There are plenty of what-ifs and unforeseen twists in any hockey coach's life. Considering the odyssey Bruce Boudreau traveled to reach the Washington Capitals, he probably had more than most.
Still, it is crazy to think there was an afternoon in the summer of 2005 when fate (or, more specifically, Anaheim general manger Brian Burke) could have intervened and Boudreau might never have coached the Hershey Bears or eventually the Caps.
Before offering the Hershey job to Boudreau, Washington general manager George McPhee asked him not to answer the phone for 24 hours - he knew Boudreau was a candidate for Portland's coaching vacancy. As Boudreau remembers in "Gabby: Confessions of a Hockey Lifer," a new book he co-wrote with Tim Leone, McPhee was a little late with his offer.
The book hits stores Saturday. Boudreau and Leone will be at Kettler Capitals Iceplex that day to celebrate by signing copies.
"I was at a golf tournament in Manchester," Boudreau said Wednesday. "It was like noon until noon that he had told me [not to take any calls], and I didn't get off the course until like 6 [p.m., and] before then he called. I was really excited. It was like 20 days, 22 days after I had been fired [by the Monarchs], and I was in Manchester around all these people that I could tell [about the job]. It was pretty cool."
Taking the job with the Bears proved to be one of the smartest decisions Boudreau has made. Not only did he lead Hershey to the Calder Cup in his first season (after four years of first-round exits in Manchester), he eventually got his chance in the NHL with the Caps and produced a storybook-esque march to a division title and the Jack Adams Award as coach of the year in 2007-08.
When Boudreau showed up at a Hershey playoff game that season, Leone approached him about writing a book, and the coach agreed immediately. After about 60 hours of interview sessions - most of them coming in May and June of 2008 at Boudreau's former home in Harrisburg, Pa. - Leone took a detailed look at an improbable trek for a former minor league journeyman who finally earned a chance at the big time and didn't waste it.
"When he got promoted [to the Caps], that whole Cinderella possibility was hanging out there, and that's when I started thinking about it," said Leone, a reporter who covered Boudreau for the Patriot-News in Harrisburg. "As the course of the season went on, he brought the team back to make the playoffs, [and] it just seemed like a natural."
In the book, Boudreau recounts a playing career that was short-circuited by an inability to be as dedicated as he needed to be. Many of his experiences - and the lessons he learned from them - helped make him the successful coach he turned out to be.
Boudreau wants others to learn from his mistakes as a player but also from his triumphs as a coach.
"To me, Bruce is more honest with himself in public than most of us are with ourselves in private. It is this metamorphosis, and it is hard to quantify, but somehow that plays into his success as a coach," Leone said. "Yeah, there are fun stories, and, yeah, it is entertaining, but it really is an epic tale of perseverance. This has very much been a style over substance culture, and then this is a case of a substance-over-style guy finally getting his chance and proving he can do the job."

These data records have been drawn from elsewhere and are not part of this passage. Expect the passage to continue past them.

Simulation summary

Q: What does PBE+D3(BJ) give for a free-standing 2D crystal of ordered Hf0.5Zr0.5S2 (#10) (1-layer-thick film)?
A: The formation energy from the elements is -1.6 eV/atom.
Formula & Symmetry & Method & Result \\
\hline
Ge4SeTe3 & Cm & PET-MAD-S 1.6 (machine-learned potential) & shear modulus (Hill average) 22.60 GPa; Young's modulus (Hill average) 54.45 GPa; Poisson's ratio (Hill average) 0.205; longitudinal speed of sound in a polycrystal 3.243 km/s; transverse speed of sound in a polycrystal 1.976 km/s; elastic Debye temperature 216.7 K \\
BaCa2Zn2Ga2 & R-3m & PET-OMat-S (machine-learned potential) & shear modulus (Hill average) 17.34 GPa; Young's modulus (Hill average) 43.86 GPa; elastic constant C11 70.49 GPa; elastic constant C12 20.37 GPa; elastic constant C13 22.28 GPa; elastic constant C33 30.95 GPa \\
trigonal Mg$_3$Zn$_3$Se$_4$Te$_2$ & P3m1, no. 156 & PET-OMAD-S (machine-learned potential) & shear modulus (Hill average) 16.59 GPa; Young's modulus (Hill average) 44.67 GPa; elastic constant C11 77.15 GPa; elastic constant C12 36.80 GPa; elastic constant C13 31.32 GPa; elastic constant C33 81.47 GPa \\
tetragonal Na$_5$PO$_4$Te & P4/nmm, no. 129 & PBEsol & shear modulus (Hill average) 16.50 GPa; Young's modulus (Hill average) 42.66 GPa; elastic constant C11 52.60 GPa; elastic constant C12 29.46 GPa; elastic constant C13 25.89 GPa \\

Calculated properties

crystal & space group & method & result \\
\hline
Ca2AgSi2 & No. 12 & DFT (r2SCAN) & elastic constant (C46) 8.1 GPa \\
AgSnSbS4 & No. 74 & DFT (r2SCAN) & elastic constant (C11) 95.0 GPa; elastic constant (C12) 38.8 GPa; elastic constant (C13) 52.6 GPa; elastic constant (C22) 89.2 GPa; elastic constant (C23) 53.7 GPa; elastic constant (C33) 77.0 GPa \\
Mg(VO)2(PO4)2 & P21/c & r²SCAN+U & elastic constant (C11) 276 GPa; elastic constant (C12) 73.6 GPa; elastic constant (C13) 69.7 GPa; elastic constant (C22) 177 GPa; elastic constant (C23) 65.9 GPa; elastic constant (C33) 123 GPa \\
Mg8Al3 & No. 2 & DFT (r2SCAN) & elastic constant (C11) 79.2 GPa; elastic constant (C12) 34.7 GPa; elastic constant (C13) 29.0 GPa; elastic constant (C22) 72.0 GPa; elastic constant (C23) 32.0 GPa; elastic constant (C33) 78.6 GPa \\
Er2Mo2C3 & No. 12 & DFT (r2SCAN) & elastic constant (C11) 334 GPa; elastic constant (C12) 111 GPa; elastic constant (C13) 112 GPa; elastic constant (C22) 304 GPa; elastic constant (C23) 93.5 GPa; elastic constant (C33) 290 GPa \\
Mg2PdCu2 & No. 166 & DFT (r2SCAN) & elastic constant (C11) 169 GPa; elastic constant (C12) 69.3 GPa; elastic constant (C13) 49.0 GPa; elastic constant (C33) 162 GPa; elastic constant (C44) 34.1 GPa; elastic constant (C14) -27.5 GPa \\
HfCo4Al3 & No. 123 & DFT (r2SCAN) & elastic constant (C11) 329 GPa; elastic constant (C12) 61.3 GPa; elastic constant (C13) 100 GPa; elastic constant (C33) 324 GPa; elastic constant (C44) 123 GPa; elastic constant (C66) 85.5 GPa \\
Ba3Bi2S7 & No. 12 & r²SCAN+rVV10 & elastic constant (C46) -2.2 GPa \\
Cu3Nb2O8 & No. 2 & DFT (r2SCAN) & elastic constant (C24) 21.6 GPa; elastic constant (C25) -20.8 GPa; elastic constant (C26) 20.1 GPa; elastic constant (C34) 9.6 GPa; elastic constant (C35) -33.4 GPa; elastic constant (C36) 8.4 GPa \\
Y3Rh2IrSn3 & P-62m & DFT (r2SCAN) & elastic constant (C11) 142 GPa; elastic constant (C12) 91.0 GPa; elastic constant (C13) 128 GPa; elastic constant (C33) 91.0 GPa; elastic constant (C44) 48.3 GPa \\
AgScCr2O8·2H2O & No. 2 & DFT (r2SCAN) & elastic constant (C44) 14.7 GPa; elastic constant (C55) 29.6 GPa; elastic constant (C66) 15.2 GPa; elastic constant (C14) 2.1 GPa; elastic constant (C15) 1.5 GPa; elastic constant (C16) -5.2 GPa \\
Sr3Ni4In4 & No. 217 & DFT (r2SCAN) & elastic constant (C11) 96.8 GPa; elastic constant (C12) 49.9 GPa; elastic constant (C44) 34.7 GPa \\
First-principles data

formula, symmetry, method, remark, energy of mixing from MgV2O5 and CaV2O5 in the Cmcm structure [meV/atom]
calcium magnesium vanadium oxide (CaMgV4O10), "Amm2, No. 38", r2SCAN, doubtful: the cell and its end members may not have kept one structure, 13.73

First-principles data

Calculations on ZnMnTeO₆ in P3̄1c, #163 with r2SCAN yield an atomic volume of 11 Å3/atom.

With r2SCAN, we obtain for SmRh₃ in Pm3̄m, #221 an atomic volume of 17 Å3/atom.

Calculations on PdCrTe₄ in P2/m, #10 with r2SCAN+rVV10 yield an atomic volume of 25 Å3/atom.

Calculations on strontium bromoiodide in Pnma, #62 with r2SCAN+rVV10 yield an atomic volume of 33 Å3/atom.

With r2SCAN, we obtain for Sn5W8O22 in P63/m an atomic volume of 14 Å3/atom.

Calculations on TaSe₄ in P4/mcc, #124 with r2SCAN yield an atomic volume of 23 Å3/atom.

Calculations on Sc₁₀Ge₃Sb₃ in Amm2, #38 with r2SCAN yield an atomic volume of 22 Å3/atom.

Calculations on disodium dimolybdate in P1̄, #2 with r2SCAN yield an atomic volume of 13 Å3/atom.

With r2SCAN, we obtain for ZnSiAsP in Cc, #9 an atomic volume of 20 Å3/atom.

Calculations on Mg15ZnB144N16 in R3m with r2SCAN yield an atomic volume of 8 Å3/atom.

Calculations on AgZr₇O₁₆ in P1, #1 with PBE0 yield an atomic volume of 11 Å3/atom.

Calculations on Sc₂PdCu in P4/mmm, #123 with r2SCAN yield an atomic volume of 17 Å3/atom.

With r2SCAN+rVV10, we obtain for TiTaSe in P4/nmm, #129 (without spin polarization) an atomic volume of 19 Å3/atom.

Calculations on CoCr2Se4 in C2/m with r2SCAN yield an atomic volume of 19 Å3/atom.

With r2SCAN, we obtain for Ta2GaP in P63/mmc (no spin) an atomic volume of 17 Å3/atom.

With r2SCAN, we obtain for CaCu₁₂ in I4/mmm, #139 an atomic volume of 13 Å3/atom.

Calculations on MgZn₂Se₃ in Cc, #9 with r2SCANh yield an atomic volume of 24 Å3/atom.

With HSE06, we obtain for barium yttrium tantalate in I4/m, #87 an atomic volume of 15 Å3/atom.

Boudreau said he wanted a "rated-PG book," but there are some juicy stories - especially about his departure from Manchester and his dealings with Sean Avery. He was let go by the Monarchs despite leading the franchise to the playoffs in its first four years of existence, but Boudreau paints a picture of backstabbing and betrayal by a couple of people in the organization who he felt wanted him gone.
Not only did Boudreau lead the Bears to back-to-back appearances in the Calder Cup Finals, he also went 7-0-1 against the Monarchs, including a four-game sweep in the Eastern Conference finals in 2007.
Boudreau coached Avery for the Monarchs, and the experience ended up being a negative one. But that was tame compared with what Boudreau recalled Avery saying during Game 7 in the first round of the last year's playoffs against the New York Rangers.
"He told me I was the biggest, fattest bleeping pig he had ever seen," Boudreau said in the book. "He told me I was fatter than bleeping Ken Hitchcock. He told me I was going to die because I was such a fat bleep."
Washington and Hershey fans will enjoy the stories from before Boudreau became one of the most beloved coaches in the history of both franchises. Hockey fans who don't know his story will be able to fill in the blanks about just how far Boudreau had to go before realizing his dream.
"I have a lot of respect [for him] as a coach but also as a fan of hockey," Caps forward Brooks Laich said. "He is just a huge fan of the sport. I would definitely like to read his book, but I told him even though he has been around the game his whole life and he's played and coached for years, I think he's just at the tip of the iceberg.
"I think he's going to have to write another book in five or 10 years because we're going to go through a lot in Washington."